If Titanic hadn’t actually sunk on its maiden voyage not even Jeffrey Archer would have dared invent such a hammily extravagant plot.
The passenger list — Benjamin Guggenheim, John Jacob Astor IV (Macy’s owner), Isidor Straus, the silent film actress Dorothy Gibson, inventor of the New Journalism W.T. Stead, and sundry English toffs — was just too implausibly rich and diverse. The sudden social levelling induced by disaster too neat and melodramatic. The background details — the band playing on, the lifeboat shortage, the men’s Birkenhead drill stoicism as their female loved ones and children clambered into the lifeboats (or not) — were too upsetting, maddening and moving. And the deus ex machina — an iceberg, for God’s sake? — too ludicrously implausible.
But it happened nonetheless. And a century on, there really can have been no better choice of screenwriter to wring every last drop of class nuance, dramatic irony and pathos out of the tale than Julian Fellowes. Titanic is, of course, Downton Abbey on the Sea — only a hundred times more satisfying because at no point are you sitting there going, ‘Oh, come on! That burgeoning romance between the handsome young American heir and the suffragettishly liberated daughter of an English earl cut brutally short would so never have happened…’

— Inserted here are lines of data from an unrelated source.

Calculated properties

| compound | symmetry | system | theory | remark | result |
|---|---|---|---|---|---|
| Zn2Hg2Cd2Se3S3 | No. 7 | superlattice with a 2 + 2 repeat | PET-OMat-S (machine-learned potential) | - | formation energy -0.49 eV/atom |
| NbTaCS | No. 44 | - | GGA-PBEsol | - | N(E) within ~0.4 eV of E_F 0.204 states/eV per atom |
| InGaSe2 | - | sheet, two layers, parallel, Se over In | HSE06 hybrid DFT | - | computed minimum direct band gap 1.851 eV |
| AlInO3 | No. 8 | - | optB86b-vdW | doubtful | directionally averaged hole effective mass (harmonic mean) 3.382 m_0 |
| Na2AuAs | Cmcm | - | GGA-PBE | - | V/N 23.2 A^3/atom |
| ZrSeTe | - | two-dimensional crystal | r2SCAN meta-GGA | doubtful | electron affinity (EA) 5.19 eV |
| AlGaIn2Sb2As2 | No. 115 | superlattice with a 4 + 4 repeat | PET-MAD-S 1.6 (machine-learned potential) | - | elastic tensor component C44 35.29 GPa; Poisson's ratio ν_H in the Hill approximation 0.278; empirically estimated Vickers hardness 4.137 GPa; longitudinal sound speed in the polycrystalline material 4.135 km/s; v_t (polycrystal) 2.292 km/s; Debye temperature from elastic constants 248.4 K |
| PtSSe | - | two-dimensional crystal, 180°-twisted bilayer, Se-on-S stacking | PBE+D3(BJ) | doubtful | electron affinity (EA) 5.40 eV |
| SbNbC2 | No. 186 | - | GGA-PBE | doubtful: it includes the strain energy of another functional's geometry | formation energy 0.65 eV/atom |
| Zn2AuAgCo4 | No. 10 | superlattice with a 1 + 1 repeat | DFT-LDA | - | V/N 12.3 A^3/atom |
| FeMnNi2 | No. 187 | superlattice with a 1 + 1 repeat | PW91 | - | formation energy 0.05 eV/atom |
| Cd2AsBr | - | two-dimensional crystal, bilayer, 0° twist, Cd atop Cd | HSE06 hybrid DFT | - | computed energy band gap 0.26 eV |
| tungsten disulfide | - | two-dimensional crystal, 180°-twisted bilayer, S-on-W stacking | PBE+D3(BJ) | - | ionisation energy 5.28 eV |
| indium monotelluride | - | two-dimensional crystal, bilayer, 180° twist, Te above a hollow site | PBE+D3(BJ) | - | electron affinity (EA) 4.03 eV |
| Ni2RuPdGe2Si2 | No. 6 | superlattice with a 2 + 2 repeat | DFT-LDA | - | N(E) within ~0.4 eV of E_F 0.271 states/eV per atom |
| WMoO6 | No. 225 | superlattice with a 1 + 1 repeat | PET-OMAD-S (machine-learned potential) | - | Hill shear modulus 118.5 GPa; Young's modulus (Voigt–Reuss–Hill average) 302.2 GPa; Poisson's ratio ν_H in the Hill approximation 0.275; longitudinal sound speed in the polycrystalline material 8.190 km/s; v_t (polycrystal) 4.564 km/s; Debye temperature from elastic constants 632.2 K |
| PtTe | - | two-dimensional crystal, bilayer, one layer rotated by 180°, Te directly above Te | WC | - | N(E) within ~0.2 eV of E_F 0.472 states/eV per atom |
| PbCdCs2Br6 | No. 123 | superlattice with a 2 + 2 repeat | MS2 | doubtful: it includes the strain energy of another functional's geometry | formation energy -1.39 eV/atom |
| ZnBiHf | No. 59 | superlattice with a 2 + 2 repeat | r2SCAN meta-GGA | - | V/N 24.6 A^3/atom |
| Al4SbAs3 | No. 156 | - | GGA-PBEsol | - | formation energy -0.32 eV/atom |
| Al2Fe4WV | No. 123 | superlattice with a 1 + 1 repeat | r2SCAN meta-GGA | - | net spin moment 0.11 μB/atom |
| GeGaSbTe4 | - | two-dimensional crystal, 180°-twisted bilayer, Te-on-Ga stacking | DFT-LDA | doubtful | work function 5.10 eV |
| Li2MgAg | P4/mmm | 1 + 1 superlattice | r2SCAN meta-GGA | - | N(E) within ~0.4 eV of E_F 0.323 states/eV per atom; Hill shear modulus 14.12 GPa; Young's modulus (Voigt–Reuss–Hill average) 37.32 GPa; Poisson's ratio ν_H in the Hill approximation 0.322 |
| TiTaN2 | P-6m2 | - | GGA-PBE | - | density 10.44 g/cm^3; nearest-neighbor distance averaged over all atoms 2.170 Å; lattice parameter a 2.965 Å; c lattice constant 5.369 Å; mean nearest-neighbour (NN) distance of titanium for a coordination number of 6 2.165 Å |
| tin diselenide | - | two-dimensional crystal | PBE+D3(BJ) | - | formation energy -0.28 eV/atom |
| molybdenum ditelluride | - | two-dimensional crystal | DFT-LDA | - | formation energy -0.26 eV/atom |
| SiGeS4 | Pbcm | 2 + 2 superlattice | MACE-MPA-0+D3(BJ) (machine-learned potential) | - | Hill shear modulus 7.45 GPa; Young's modulus (Voigt–Reuss–Hill average) 19.95 GPa; Poisson's ratio ν_H in the Hill approximation 0.339 |
| H2Cd2O2BrCl | P3m1 | 1 + 1 superlattice | HSE06@PBE | - | computed energy band gap 2.82 eV |
| GaAlSc2N4 | No. 156 | superlattice with a 3 + 3 repeat | GGA-PBEsol | - | formation energy -1.34 eV/atom |
| Ni2SeS | P-3m1 | 2 + 2 superlattice | GGA-PBE | - | V/N 14.5 A^3/atom |
| IrCo3 | No. 194 | - | GGA-PBEsol | doubtful: it includes the strain energy of another functional's geometry | formation energy 0.03 eV/atom |
| GaAlPt2Hf4 | No. 47 | superlattice with a 1 + 1 repeat | r2SCAN meta-GGA | - | mean nearest-neighbour (NN) distance of aluminum for a coordination number of 12 2.951 Å |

In this new centennial account of the disaster, Fellowes and producer Nigel Stafford-Clark have very wisely decided not to rock the boat — as it were — by trying to adapt the story for modern prejudices. So we’re not invited to believe that reeling, jigging Oirish jollity, decency and raw courage are the sole preserve of the ordinary working folk below deck, while all toffs can do is be buttoned-up and snooty.